** Task **
Please output the full listing, character for character.

○ ○ ○ ○

First-principles data

formula & symmetry & system & lab value & theory & calculated band gap [eV] \\
\hline
BaLuCu$_2$Ge$_2$ & P$\bar{3}$m1 & - & - & HSE12+SOC & 0.00 \\
ordered GaAs$_{0.4}$Sb$_{0.6}$ & R$\bar{3}$m & with the lattice vectors of In$_5$As$_2$Sb$_3$ & - & HSE06 hybrid DFT & 0.00 \\
NaHf$_2$N$_3$ & P$\bar{3}$m1 & - & - & GW (G₀W₀@PBE) & 2.75 \\
TiNbZn$_4$ & F$\bar{4}$3m & - & - & HSE06 hybrid DFT & 0.00 \\
MgTiAu$_2$Si$_2$ & P$\bar{6}$m2 & with the lattice vectors of MgScAu$_2$Si$_2$ & - & HSE06 hybrid DFT & 0.00 \\
TiSe$_2$Cl$_2$ & P$\bar{1}$ & - & - & optB88-vdW & 0.73 \\
Ti$_4$N$_3$O & Cmmm & with the lattice vectors of Zr$_4$N$_3$O & - & HSE06 hybrid DFT & 0.00 \\
CaHfF6 & Fm-3m & - & - & M06-SX & 10.32 \\
In4TeSe2S & Cm & -4.5% biaxial strain in the (100) plane, other dimensions held & - & rVV10 & 0.51 \\
VAlO$_3$ & R$\bar{3}$ & - & - & PBEsol+DMFT & 0.68 \\
GaAl$_2$PAs$_2$ & I$\bar{4}$m2 & - & - & DD-RSH-CAM & 2.08 \\
NaCuHgGeSSe3 & P1 & on the lattice of NaCuHgSnSSe3 & - & PBEsol0 & 1.52 \\
CdHgTe2 & P-4m2 & 1 + 1 superlattice & - & HSE06 hybrid DFT & 0.66 \\
HfWTiN$_3$ & P$\bar{3}$m1 & with the lattice vectors of HfZrTiN$_3$ & - & HSEsol & 0.00 \\
Ti$_6$Nb$_2$VZn$_3$ & Cmmm & - & - & vdW-DF-cx & 0.00 \\
post-perovskite magnesium metagermanate & - & (010) biaxial strain, ε = -2% & unstrained MgGeO3 (Pbca): optical gap = 5.68 eV (polycrystal, 295 K, diffuse reflectance) & DFT (PBEsol) & 3.10 \\
Ga2Se3 & I41md & +2.4% biaxial strain in the (001) plane, other dimensions held & unstrained Ga2Se3 (phase not stated): band gap = 1.9 eV & DD-RSH-CAM & 3.24 \\
ScAgTe$_2$ & P$\bar{4}$2$_1$m & - & - & vdW-DF-C09 & 0.35 \\
α-silver gallium oxide & - & [0001] axis strained uniaxially by -1% & unstrained AgGaO2 (R-3m): optical gap = 2.38 eV (optical onset) & HSE06 hybrid DFT & 2.10 \\
Hf$_2$Ti$_3$Rh & R$\bar{3}$m & - & - & DFT-LDA & 0.00 \\
Ca$_2$Ag$_8$ZnHg & P$\bar{6}$m2 & - & - & HSE06 hybrid DFT & 0.00 \\
strontium hexafluorosilicate & Fm$\bar{3}$m & with the lattice vectors of SrTiF$_6$ & - & B3LYP & 8.86 \\
SnGeSi$_4$ & P3m1 & - & - & sX-LDA & 0.00 \\
bismuth tellurochloride & P6$_3$mc & - & band gap = 0.77 eV (an absorption edge that doping may raise slightly, at 5 K, by infrared transmission, on thin flakes) & HSE06@PBE & 1.72 \\
RbTlI$_2$O$_6$ & Pm & with the lattice vectors of KRbI$_2$O$_6$ & - & HSE12s & 4.10 \\
SrAl$_2$Te$_4$ & I422 & - & - & r2SCAN meta-GGA & 1.93 \\
AgTlSnClF$_5$ & P1 & - & - & HSE06 hybrid DFT & 4.58 \\
ordered La$_5$Mg$_{0.5}$Cd$_{0.5}$ & I4/mmm & - & - & HSE06 hybrid DFT & 0.00 \\
VWCN & Amm2 & - & - & HISS & 0.00 \\
HfZrTi$_2$Si$_4$ & Pm & - & - & HSE06 hybrid DFT & 0.00 \\
NaNCO & Cmcm & - & - & vdW-DF3-opt2 & 4.46 \\
r-BN & R3m & - & optical gap = 5.95 eV (3-layer polytype, 8 K, micro-photoluminescence) & HSE06 hybrid DFT & 5.36 \\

○ ○ ○ ○

** Completed task **
First-principles data

formula & symmetry & system & lab value & theory & calculated band gap [eV] \\
\hline
BaLuCu$_2$Ge$_2$ & P$\bar{3}$m1 & - & - & HSE12+SOC & 0.00 \\
ordered GaAs$_{0.4}$Sb$_{0.6}$ & R$\bar{3}$m & with the lattice vectors of In$_5$As$_2$Sb$_3$ & - & HSE06 hybrid DFT & 0.00 \\
NaHf$_2$N$_3$ & P$\bar{3}$m1 & - & - & GW (G₀W₀@PBE) & 2.75 \\
TiNbZn$_4$ & F$\bar{4}$3m & - & - & HSE06 hybrid DFT & 0.00 \\
MgTiAu$_2$Si$_2$ & P$\bar{6}$m2 & with the lattice vectors of MgScAu$_2$Si$_2$ & - & HSE06 hybrid DFT & 0.00 \\
TiSe$_2$Cl$_2$ & P$\bar{1}$ & - & - & optB88-vdW & 0.73 \\
Ti$_4$N$_3$O & Cmmm & with the lattice vectors of Zr$_4$N$_3$O & - & HSE06 hybrid DFT & 0.00 \\
CaHfF6 & Fm-3m & - & - & M06-SX & 10.32 \\
In4TeSe2S & Cm & -4.5% biaxial strain in the (100) plane, other dimensions held & - & rVV10 & 0.51 \\
VAlO$_3$ & R$\bar{3}$ & - & - & PBEsol+DMFT & 0.68 \\
GaAl$_2$PAs$_2$ & I$\bar{4}$m2 & - & - & DD-RSH-CAM & 2.08 \\
NaCuHgGeSSe3 & P1 & on the lattice of NaCuHgSnSSe3 & - & PBEsol0 & 1.52 \\
CdHgTe2 & P-4m2 & 1 + 1 superlattice & - & HSE06 hybrid DFT & 0.66 \\
HfWTiN$_3$ & P$\bar{3}$m1 & with the lattice vectors of HfZrTiN$_3$ & - & HSEsol & 0.00 \\
Ti$_6$Nb$_2$VZn$_3$ & Cmmm & - & - & vdW-DF-cx & 0.00 \\
post-perovskite magnesium metagermanate & - & (010) biaxial strain, ε = -2% & unstrained MgGeO3 (Pbca): optical gap = 5.68 eV (polycrystal, 295 K, diffuse reflectance) & DFT (PBEsol) & 3.10 \\
Ga2Se3 & I41md & +2.4% biaxial strain in the (001) plane, other dimensions held & unstrained Ga2Se3 (phase not stated): band gap = 1.9 eV & DD-RSH-CAM & 3.24 \\
ScAgTe$_2$ & P$\bar{4}$2$_1$m & - & - & vdW-DF-C09 & 0.35 \\
α-silver gallium oxide & - & [0001] axis strained uniaxially by -1% & unstrained AgGaO2 (R-3m): optical gap = 2.38 eV (optical onset) & HSE06 hybrid DFT & 2.10 \\
Hf$_2$Ti$_3$Rh & R$\bar{3}$m & - & - & DFT-LDA & 0.00 \\
Ca$_2$Ag$_8$ZnHg & P$\bar{6}$m2 & - & - & HSE06 hybrid DFT & 0.00 \\
strontium hexafluorosilicate & Fm$\bar{3}$m & with the lattice vectors of SrTiF$_6$ & - & B3LYP & 8.86 \\
SnGeSi$_4$ & P3m1 & - & - & sX-LDA & 0.00 \\
bismuth tellurochloride & P6$_3$mc & - & band gap = 0.77 eV (an absorption edge that doping may raise slightly, at 5 K, by infrared transmission, on thin flakes) & HSE06@PBE & 1.72 \\
RbTlI$_2$O$_6$ & Pm & with the lattice vectors of KRbI$_2$O$_6$ & - & HSE12s & 4.10 \\
SrAl$_2$Te$_4$ & I422 & - & - & r2SCAN meta-GGA & 1.93 \\
AgTlSnClF$_5$ & P1 & - & - & HSE06 hybrid DFT & 4.58 \\
ordered La$_5$Mg$_{0.5}$Cd$_{0.5}$ & I4/mmm & - & - & HSE06 hybrid DFT & 0.00 \\
VWCN & Amm2 & - & - & HISS & 0.00 \\
HfZrTi$_2$Si$_4$ & Pm & - & - & HSE06 hybrid DFT & 0.00 \\
NaNCO & Cmcm & - & - & vdW-DF3-opt2 & 4.46 \\
r-BN & R3m & - & optical gap = 5.95 eV (3-layer polytype, 8 K, micro-photoluminescence) & HSE06 hybrid DFT & 5.36 \\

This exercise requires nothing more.